Quote:4.) people say "d/l isn't the same, people want to OWN the actual DISK!" and to those people, i laugh very hard and point to MP3's, emulators, ROMS. etc.
It means more to own the actual media than any ROM or MP3. Yes, because of ease-of-use you might well use the MP3/ROM more, but still, actually owning it means something more...
Quote:3.) By d/l the games, the developer does not need a publisher, does not need to market commercials or work through an ad agency, does not need to worry about manufacturing, release dates, shortages or anything that goes along with getting a product in to a store.

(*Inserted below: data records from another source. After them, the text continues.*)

Calculated properties

Crystal & Space group & Case & Functional & Remark & Result \\
\hline
(100)-oriented Bi2Pd4Ca surface & P42/mnm & 4.0 Å film & r2SCAN & - & mean distance to the nearest neighbour 2.754 Å; distance between the film's outermost nuclei 3.585 Å; shortest distance between two atoms 2.615 Å \\
(100)-oriented Ca5Sr4Ba4 surface & I4/m & 14.8 Å film & r2SCAN & - & mean distance to the nearest neighbour 4.027 Å; distance between the film's outermost nuclei 14.55 Å; shortest distance between two atoms 3.745 Å \\
(001)-oriented Sc5Sb4Te surface & I4/m & 11.6 Å film & r2SCAN & - & mean distance to the nearest neighbour 2.880 Å; distance between the film's outermost nuclei 9.150 Å; shortest distance between two atoms 2.825 Å \\
Ga2Al & P4/mmm & (001) surface, 18.4 Å film & r2SCAN & - & mean distance to the nearest neighbour 2.666 Å; distance between the film's outermost nuclei 16.10 Å; shortest distance between two atoms 2.516 Å \\
(110)-oriented ZnPt2Si2 surface & C2/m & 16.5 Å film & PBEsol & - & mean distance to the nearest neighbour 2.425 Å; distance between the film's outermost nuclei 15.46 Å; shortest distance between two atoms 2.335 Å \\
gallium (Ga) & Cmcm & (110) surface plane, 7.9 Å film & PBEsol & - & mean distance to the nearest neighbour 2.698 Å; distance between the film's outermost nuclei 4.841 Å; shortest distance between two atoms 2.698 Å \\
Hf4VN4 & I4/m & (110) surface, 4.9 Å film & r2SCAN & - & mean distance to the nearest neighbour 2.050 Å; distance between the film's outermost nuclei 3.659 Å; shortest distance between two atoms 2.037 Å \\
Y5Sc4Rh4 & I4/m & (101) surface, 3.9 Å film & r2SCAN & - & mean distance to the nearest neighbour 2.613 Å; distance between the film's outermost nuclei 2.842 Å; shortest distance between two atoms 2.418 Å \\
(11-20)-oriented Cu2NiCo3 surface & P-6m2 & 3.7 Å film & r2SCAN & - & mean distance to the nearest neighbour 2.344 Å; distance between the film's outermost nuclei 2.415 Å; shortest distance between two atoms 2.238 Å \\
SrPtZn & P-6m2 & (11-20) surface, 8.6 Å film & r2SCAN & - & mean distance to the nearest neighbour 2.695 Å; distance between the film's outermost nuclei 6.668 Å; shortest distance between two atoms 2.461 Å \\
(100)-oriented FeTlS2 surface & C2/m & 10.1 Å film & r2SCAN & not the ground state; doubtful & mean distance to the nearest neighbour 2.323 Å; distance between the film's outermost nuclei 8.766 Å; shortest distance between two atoms 2.098 Å \\
MnFe2Al3 & P4/mmm & (101) surface, 8.1 Å film & PBEsol & - & mean distance to the nearest neighbour 2.438 Å; distance between the film's outermost nuclei 7.190 Å; shortest distance between two atoms 2.394 Å \\
(100)-oriented CuAgCs2Br6 surface & I4/mmm & 14.8 Å film & HSE06 & - & mean distance to the nearest neighbour 2.675 Å; distance between the film's outermost nuclei 14.71 Å; shortest distance between two atoms 2.322 Å \\
(10-11)-oriented Sn4Pt2Rh surface & R-3m & 7.2 Å film & r2SCAN & - & mean distance to the nearest neighbour 2.669 Å; distance between the film's outermost nuclei 5.595 Å; shortest distance between two atoms 2.631 Å \\
HgZnS2 & R3m & (11-20) surface, 5.9 Å film & HSE06 & - & mean distance to the nearest neighbour 2.338 Å; distance between the film's outermost nuclei 4.463 Å; shortest distance between two atoms 2.275 Å \\
(100)-oriented RhLaBa2 surface & P4/nmm & 10.2 Å film & r2SCAN & - & mean distance to the nearest neighbour 3.141 Å; distance between the film's outermost nuclei 9.012 Å; shortest distance between two atoms 2.577 Å \\
(11-20)-oriented InAuPdLa surface & R3m & 4.7 Å film & r2SCAN & - & mean distance to the nearest neighbour 2.711 Å; distance between the film's outermost nuclei 2.637 Å; shortest distance between two atoms 2.595 Å \\
scandium monosulfide (ScS) & P63/mmc & (11-20) surface plane, 7.2 Å film & r2SCAN & - & mean distance to the nearest neighbour 2.491 Å; distance between the film's outermost nuclei 5.794 Å; shortest distance between two atoms 2.442 Å \\
Pd5CuGa6 & Cmmm & (010) surface, 6.5 Å film & r2SCAN & - & mean distance to the nearest neighbour 2.610 Å; distance between the film's outermost nuclei 4.566 Å; shortest distance between two atoms 2.569 Å \\
(10-10)-oriented AlTi2 surface & P63/mmc & 3.9 Å film & r2SCAN & - & mean distance to the nearest neighbour 2.640 Å; distance between the film's outermost nuclei 2.633 Å; shortest distance between two atoms 2.579 Å \\
Sc2SiSe & Cmcm & (001) surface, 5.6 Å film & r2SCAN & - & mean distance to the nearest neighbour 2.608 Å; distance between the film's outermost nuclei 3.953 Å; shortest distance between two atoms 2.438 Å \\
FeCu8 & I4/mmm & (001) surface, 3.5 Å film & r2SCAN & not the ground state & mean distance to the nearest neighbour 2.465 Å; distance between the film's outermost nuclei 1.970 Å; shortest distance between two atoms 2.449 Å \\
VCr3 & Cmcm & (110) surface, 9.3 Å film & r2SCAN & - & mean distance to the nearest neighbour 2.341 Å; distance between the film's outermost nuclei 7.958 Å; shortest distance between two atoms 2.211 Å \\
(100)-oriented ordered Ga0.6Al0.4As surface & I-4m2 & 8.0 Å film & r2SCAN & - & mean distance to the nearest neighbour 2.433 Å; distance between the film's outermost nuclei 6.534 Å; shortest distance between two atoms 2.418 Å \\
(110)-oriented AlFe5Si4 surface & P4/mmm & 7.8 Å film & PBEsol & - & mean distance to the nearest neighbour 2.332 Å; distance between the film's outermost nuclei 6.053 Å; shortest distance between two atoms 2.295 Å \\
V6Mo & - & (100) film, about 9 Å thick ({332} on the underlying cubic axes), with Ta for the outermost V & PBEsol & - & mean distance to the nearest neighbour 2.515 Å; height between the outermost atoms 8.010 Å; distance from a replaced site to the nearest atom of the rest of the film 2.510 Å \\
(010)-oriented Ga4NP2As surface & Cm & 9.3 Å film & r2SCAN & - & mean distance to the nearest neighbour 2.141 Å; distance between the film's outermost nuclei 8.096 Å; shortest distance between two atoms 1.860 Å \\
(100)-oriented ordered Hf0.5Ti0.5VO4 surface & Cmmm & 9.7 Å film & r2SCAN & - & mean distance to the nearest neighbour 1.863 Å; distance between the film's outermost nuclei 8.977 Å; shortest distance between two atoms 1.770 Å \\
(001)-oriented FeAs4 surface & C2/m & 18.6 Å film & PBEsol & - & mean distance to the nearest neighbour 2.314 Å; distance between the film's outermost nuclei 17.00 Å; shortest distance between two atoms 2.276 Å \\
IrPTe & P213 & (001) surface, 12.0 Å film & HSE06 & - & mean distance to the nearest neighbour 2.393 Å; distance between the film's outermost nuclei 10.64 Å; shortest distance between two atoms 2.276 Å \\
HgTi & - & slab cut parallel to the (101) plane, about 14 Å thick, with Pd for the outermost Hg & PBEsol & doubtful & mean distance to the nearest neighbour 2.778 Å; height between the outermost atoms 11.66 Å; distance from a replaced site to the nearest atom of the rest of the film 2.629 Å \\
MgY2Rh3 & P-3m1 & (10-10) surface, 4.0 Å film & r2SCAN & - & mean distance to the nearest neighbour 2.604 Å; distance between the film's outermost nuclei 4.220 Å; shortest distance between two atoms 2.492 Å \\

You're right on this one though... the publisher system isn't that good for small develpers, and downloading frees them... and smaller, 'indie' titles are the perfect ones to have as downloadable titles; see Darwinia on Steam... but as the primary distriution system for major releases? It's just not going to happen that way. The limited-space thing will win over the downloading-means-faster-access thing (that is, you don't need to find the disc/cart, etc, to be able to play the game, just turn on the system and launch it) for a long time to come -- for as HDDs get bigger so do game media formats and the games themselves... just look at BD-ROM on the PS3!